Endle’s favorite thing to create is owls.
Endle started as a painter but transitioned to a new style after a meeting with Dale Chihuly. Endle was invited to show the glass artist her portfolio, “We had such a nice visit together!” she recalls. After the meeting he gave her a box of acrylic paints and packets of watercolor paper that he uses to sketch his ideas. The art supplies sat in the closet until Sept. 11, 2001 when Endle’s freelance opportunities disappeared.
“Sleepy Lion” by Kate Endle.
“I was depressed and needed to reinvent myself,” she said. “I remembered the supplies Chihuly had given me and started to paint tissue paper with the paints he had given me. I cut up the hand painted papers and glued them to the watercolor he had given me. I became addicted to the process and was able to create a completely new style for myself.”
The new board books, “Who Hoo Are You?” and “What Is Green?” came about after an editor from Sasquatch books saw Endle’s work at Habitude. “She emailed me asking me if I had any interest in board books,” Endle says. Coincidentally Endle had started on a book years earlier and stuck it on the shelf. “She helped in narrowing the focus to animals and smoothing out the rhyme and alliterations that accompany animal illustrations.” Endle tells us. “Both books are rendered in my collage style and include my signature patchwork border technique.”
Ballew’s music moved from rock to kiddie stuff under a new name, Caspar Babypants.

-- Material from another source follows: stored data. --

Calculated properties

Q: What does PBE give for PrYAl4 [F-43m, #216] (+2% biaxial strain in the (001) plane, other dimensions held)?
A: The magnetic moment is 0.4 μB per atom.

Task: estimate the r2SCAN result for MgCd2Zn3O6 [Cm, #8].
Answer: calculated smallest direct gap 0.955 eV

Task: estimate the r2SCAN result for Pb2TiSnO6 [I4mm, #107] (+1.6% biaxial strain in the (001) plane) (remark: doubtful).
Answer: hole mass (harmonic mean over directions) 0.708 m_e

Task: estimate the PBEsol result for Li5SbO5 [C2/m].
Answer: volume 10 Å³ per atom
In experiments on it, the volume is 9.64 Å³/atom (diffraction).

Task: estimate the HSE06@PBE result for HI [Cmc21, #36].
Answer: calculated smallest direct gap 4.783 eV

Q: What does MACE-MPA-0+D3(BJ) (machine-learned potential) give for ordered AlSe0.5S0.5 [P3m1, #156]?
A: The formation energy is -0.8 eV per atom.

Task: estimate the PBEsol result for VTaC2 [I41/amd, #141] (-2% uniaxial strain along [100]).
Answer: volume 10 Å³ per atom

Task: estimate the SCAN result for Ag2PbO2 [C2/c].
Answer: volume 17 Å³ per atom
Experiment gives it a volume of 17.30 Å³/atom (diffraction).

Task: estimate the PBEsol result for Sr2RuNbO6 [C2/m, #12] (-0.8% biaxial strain in the (001) plane).
Answer: lattice constant a 9.604 Å, lattice constant b 5.534 Å, lattice constant c 5.638 Å, density 6.298 g/cm³, mean distance to the nearest neighbour 2.095 Å and shortest distance from Sr to its first shell of neighbours 2.577 Å

Q: What does PBEsol give for ordered In0.5Al0.5P0.5As0.5 [P3m1, #156] (+0.5% biaxial strain in the (0001) plane)?
A: The energy relative to the unstrained cell is 0.542 meV/atom and the mean in-plane stress, positive in tension is 0.737 GPa.

Task: estimate the PBE result for SnSi2CGe2 [Imm2, #44] (+0.8% uniaxial strain along [010]).
Answer: volume 20 Å³ per atom

Task: estimate the PBE result for Li2PbTa2O7 [I4/mmm, #139].
Answer: formation energy -2.4 eV per atom

Q: What does SCAN give for In2GaAs3 [P63mc, #186] (remark: doubtful: it includes the strain energy of another functional's geometry)?
A: The formation energy is -0.3 eV per atom.

Task: estimate the PBE+D3(BJ) result for ordered SnS0.5Se1.5 [P3m1, #156] (+2% biaxial strain in the (0001) plane).
Answer: volume 25 Å³ per atom

Q: What does PBE+D4 give for ordered In0.5Al0.5As0.5Sb0.5 [Pmm2, #25] (+1% biaxial strain in the (001) plane)?
A: The lowest optical phonon at the zone centre (negative if imaginary) is 52.70 cm⁻¹.

Q: What does MACE-MPA-0 (machine-learned potential) give for Fe7Co5Ni2 [P2/m, #10] (-1% uniaxial strain along [001])?
A: The energy relative to the unstrained cell is 0.477 meV/atom and the uniaxial stress, positive in tension is -1.330 GPa.

Q: What does PBEsol give for ordered Mg0.625Cd0.375Se [P222, #16]?
A: The density is 4.208 g/cm³, the mean distance to the nearest neighbour is 2.582 Å, the lattice constant a is 5.973 Å, the lattice constant b is 6.003 Å, the lattice constant c is 12.00 Å and the mean distance from the Se site to its 4 nearest neighbours is 2.595 Å.

Q: What does PBE+D3(BJ) give for ordered InTe0.5Se0.25S0.25 [Pm, #6] (remark: without LO-TO splitting)?
A: The highest zone-center phonon is 262 cm⁻¹.

Task: estimate the PBE+U result for KNiMo2O8 [P-3m1].
Answer: formation energy -1.9 eV per atom

Q: What does SevenNet-l3i5 (machine-learned potential) give for ZnIn2Se2Te2 [C2, #5]?
A: The formation energy is -0.5 eV per atom.

Task: estimate the rev-vdW-DF2 result for wurtzite BP [P63mc, #186].
Answer: shear modulus (Hill average) 161.9 GPa, Young's modulus (Hill average) 365.1 GPa, energy relative to the P-6m2 structure -418.9 meV/atom, Poisson's ratio (Hill average) 0.128 and Vickers hardness (empirical estimate) 24.44 GPa
In the lab, BP (F-43m) shows a shear modulus of 136 GPa, a Young's modulus of 324 GPa, a Poisson's ratio of 0.19 and a Vickers hardness of 28 GPa (polycrystal, load 10 N, Vickers microhardness).

Task: estimate the PBE result for ordered GaP0.6As0.4 [R3m, #160] (-2.25% biaxial strain in the (0001) plane).
Answer: lattice constant a 3.871 Å, lattice constant c 48.98 Å, density 4.635 g/cm³, mean distance to the nearest neighbour 2.387 Å, shortest distance from Ga to its first shell of neighbours 2.373 Å and longest distance from Ga to its first shell of neighbours 2.478 Å

Q: What does PBE+D4 give for CdHgSTe [Pmm2]?
A: The shear modulus (Hill average) is 11.00 GPa, the Young's modulus (Hill average) is 30.61 GPa, the Poisson's ratio (Hill average) is 0.392, the longitudinal speed of sound in a polycrystal is 3.089 km/s, the transverse speed of sound in a polycrystal is 1.303 km/s and the elastic Debye temperature is 140.7 K.

Q: What does r²SCAN+D3(BJ) give for SiS2-type BeCl2 (+1% biaxial strain in the (100) plane) (remark: without LO-TO splitting)?
A: The highest zone-center phonon is 689 cm⁻¹.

He decided on Caspar, “To find a musical home that is sustainable as I settle down into a calmer life,” he says. Although The Presidents are still around (touring next week in Alaska), he loves his new role as a multi-generational musician. “I am always trying to make music that is timeless and not rooted to trends so the fact that the songs can span across age barriers is part of the result of that I think,” he says, “And when your baby gets big and wants rock and roll you can just transition to the Presidents!”
Caspar Babypants. Photo credit Gayland Maynard
If you’ve never heard Caspar Babypants, this is how Ballew describes the music: “It’s open and simple and acoustic and clear and funny and a little intricate and timeless and silly!” Ballew gets his inspiration from both his wife and his kids, “Some Caspar songs are bits that came from just sitting down with my son or daughter when they were little and improvising songs for them about how much I loved them.”
Both Endle and Ballew will be at Clover (5335 Ballard Ave. N.W.) this Saturday evening during the Ballard ArtWalk (.pdf map) from 7 to 9 p.m. Endle will be doing a signing and Ballew says, “I’m gonna do a wee solo show which is fun because anything could happen! and probably will.”